Saturday, January 14, 2006

A modest proposal

Reading Captain Ed's comments on the Alito hearings reminded me of an idea that's been rattling around in my head.

It reminds me of the Lloyd Bentsen moment in the VP debate in 1988 with Dan Quayle, when the VP nominee told the eventual VP that he was no John Kennedy. The difference in this case was that Teddy didn't have the guts to face Aldisert, having fled the scene when these witnesses came to the bench -- like almost all of his Democratic colleagues.

And

When what should be a simple confirmation process reduces family members to tears, it shows that one party has degenerated into a secular Inquisition.

I'm no lawyer, and I don't even play one on TV. (To be sure, I don't play much of anything on TV – not my profession.) But whatever "badgering the witness" may be defined as, I'd bet money at least some of the questioning of Alito qualified.

My proposal is:

Confirmation hearings should be conducted using at least some of the rules of courtroom hearings. Let a judge, perhaps the Chief Justice of the Supreme Court, or parhaps a Supreme Court Justice drawn at random, oversee it. He would have the power to terminate lines of questioning that were not probitive, that were overly prejudicial, or that were just plain abusive.

Also, it seems many Senators on the committee would wander off to do something else while testimony was underway.

I had remarked in a previous post that I'd been under the impression that the purpose of a hearing was for the Senators to hear the Witnesses. Maybe it wasn't a joke – maybe the purpose is for the Witnesses to be harangued by whichever Senators care to be present.

If the purpose of a hearing is for the Senators in a committee to hear evidence so they can decide on an issue, then by golly, they should be required to stay in the room while testimony is being given.

I've served on two juries to date. Once a trial is underway, everyone has to be present for it to convene. If a juror (including any of the alternate jurors) is absent, the entire proceding waits until that juror returns, and he'd better have a darn good reason for wasting the court's time. This is because the jurors in any trial are themselves judges. They are judges of the facts in the case.

In these confirmation hearings, the Senators on the committee are judges.

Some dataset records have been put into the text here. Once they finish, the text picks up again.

Relaxed structures: amorphous SiO2/HfO2 with an oxide layer of 75% Pr and 25% Be

Each slab has the added oxide between SiO2 below and HfO2 above. Learned potentials melted, quenched and relaxed it. DFT then relaxed only its middle, for up to 12 steps.

A slab (Be2Hf24O107Pr6Si24), relaxed in r2SCAN:
163
Lattice="10.5 0 0 0 10.5 0 0 0 29" pbc="T T F"
O 7.487 4.775 5.265
O 4.785 4.361 5.374
O 6.222 2.207 5.537
O 2.153 3.563 5.734
O 9.976 4.324 5.698
O 9.567 6.902 5.73
Si 6.265 3.812 5.823
O 1.538 8.068 5.95
O 0.274 1.742 6.024
Si 8.825 5.439 6.027
O 9.984 9.557 6.119
O 6.051 10.086 6.097
O 8.296 1.01 6.19
Si 0.625 3.317 6.268
Si 3.409 4.463 6.257
O 2.889 5.972 6.278
O 4.306 8.141 6.354
Si 6.728 1.001 6.521
Si 10.488 8.053 6.468
Si 9.77 0.587 6.611
Si 2.859 7.511 6.718
Si 5.507 8.925 7.1
O 6.395 3.799 7.443
O 8.242 5.737 7.514
O 6.797 7.999 7.538
O 0.604 3.731 7.822
O 3.838 4.085 7.791
O 6.477 1.127 8.148
O 0.049 7.833 8.119
O 9.853 0.628 8.218
Si 7.15 6.618 8.331
O 2.609 7.785 8.302
O 4.895 9.647 8.418
Si 5.287 4.387 8.453
O 5.663 5.964 8.519
Si 1.274 8.185 9.137
Si 5.485 0.441 9.207
Si 1.024 3.645 9.372
O 1.67 5.099 9.526
O 4.356 1.5 9.602
O 0.931 9.688 9.636
Si 9.994 10.458 9.675
O 7.824 6.673 9.768
O 2.077 2.526 9.939
O 5.253 4.013 10.019
O 8.705 9.52 10.064
O 10.239 3.533 10.335
O 6.304 0.101 10.573
O 1.495 7.446 10.563
Si 3.425 2.132 10.763
Si 2.107 5.953 10.782
O 3.726 6.071 10.799
O 10.102 0.996 10.904
Si 7.471 9.597 11.151
Si 7.335 6.661 11.303
Si 4.714 4.911 11.453
O 6.745 8.183 11.471
Si 9.931 2.526 11.57
O 6.229 5.566 11.704
O 3.84 3.397 11.771
O 3.4 0.94 11.874
O 8.447 2.711 12.099
O 8.688 6.487 12.134
O 1.606 5.517 12.239
O 7.944 10.235 12.542
O 0.494 2.422 12.8
O 0.123 8.12 13.03
Pr 6.716 1.784 13.111
O 4.234 5.299 13.154
Pr 2.433 7.569 13.338
Si 9.451 7.081 13.431
Si 3.462 0.492 13.461
O 2.368 9.817 13.55
Pr 10.208 10.498 13.459
Pr 2.129 3.857 13.824
O 4.993 0.161 13.982
O 3.012 1.753 14.377
O 9.894 5.832 14.385
O 8.34 7.823 14.41
O 8.123 0.871 14.803
O 4.391 7.569 14.944
Hf 4.973 5.561 15.025
O 6.859 5.533 15.068
O 6.362 2.839 15.218
Pr 6.805 9.399 15.379
O 0.005 9.609 15.435
O 2.081 6.527 15.46
O 3.774 4.063 15.596
Hf 8.521 6.231 15.896
O 10.109 1.901 16.347
Hf 7.928 2.255 16.302
Pr 4.304 2.015 16.359
Si 1.1 5.976 16.635
O 1.144 4.32 16.766
Hf 3.537 7.768 16.806
O 10.204 6.613 16.924
Hf 0.282 0.005 17.024
O 8.601 4.3 16.983
O 4.892 9.288 17.032
O 6.61 0.88 17.108
O 2.111 1.011 17.136
Be 0.399 2.955 17.115
O 4.856 6.17 17.145
O 7.812 7.796 17.052
O 1.883 8.892 17.355
O 8.896 10.22 17.852
O 2.021 6.36 17.988
Be 7.659 0.734 18.385
O 8.142 2.236 18.529
O 3.262 2.947 18.523
O 0.565 2.751 18.687
Hf 8.425 8.545 18.849
Hf 1.94 4.462 18.933
Hf 2.128 1.391 19.04
Hf 8.81 4.019 18.995
Hf 5.371 6.157 19.044
O 3.863 7.866 19.015
Hf 5.228 9.432 19.01
Hf 1.569 8.325 19.224
O 6.507 7.805 19.263
O 10.217 7.832 19.268
O 0.743 10.324 19.308
O 7.126 5.119 19.462
O 7.059 10.297 19.526
O 3.655 0.101 19.573
O 0.053 5.047 19.585
O 3.662 5.277 19.66
O 5.362 3.849 21.201
O 1.859 3.852 21.203
O 8.857 3.851 21.2
O 1.864 9.102 21.207
O 5.357 9.1 21.201
O 8.858 9.1 21.203
O 1.859 1.13 21.399
O 5.357 1.128 21.4
O 8.859 1.127 21.397
O 1.86 6.38 21.397
O 5.36 6.377 21.395
O 8.86 6.379 21.398
Hf 0.109 0.017 21.688
Hf 3.608 0.015 21.689
Hf 7.107 0.015 21.685
Hf 0.109 5.267 21.685
Hf 3.609 5.265 21.684
Hf 7.108 5.265 21.684
Hf 1.859 2.603 22.788
Hf 5.359 2.603 22.788
Hf 8.858 2.603 22.785
Relaxed structures: Ag(001) on La2SiO5(−101) (X1 oxyorthosilicate structure)

The metal film is strained to fit the substrate, and the learned potential PET-MAD placed it. DFT then relaxed the substrate's upper half and the film's two nearest planes, with the rest of the film rigid.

They are judging the qualifications of the nominee to hold the office to which he's been nominated. The notion that a judge should be able to wander off and tend to other things while a trial is ongoing appalls me.

In fact, while court is in session, even the spectators are expected to behave with a certain decorum. They may be able to leave and return while court's in session, but they're expected to pay attention. No reading, no doing crossword puzzles, no updating your blog. Senators on a committee hearing testimony should have to abide by those same rules, and at least give the appearance they're paying attention to the witness. This is, at the very least, simple courtesy.

And if individual Senators want to bloviate, then at the very least, they should have to sit through and look attentive while all their colleagues do the same.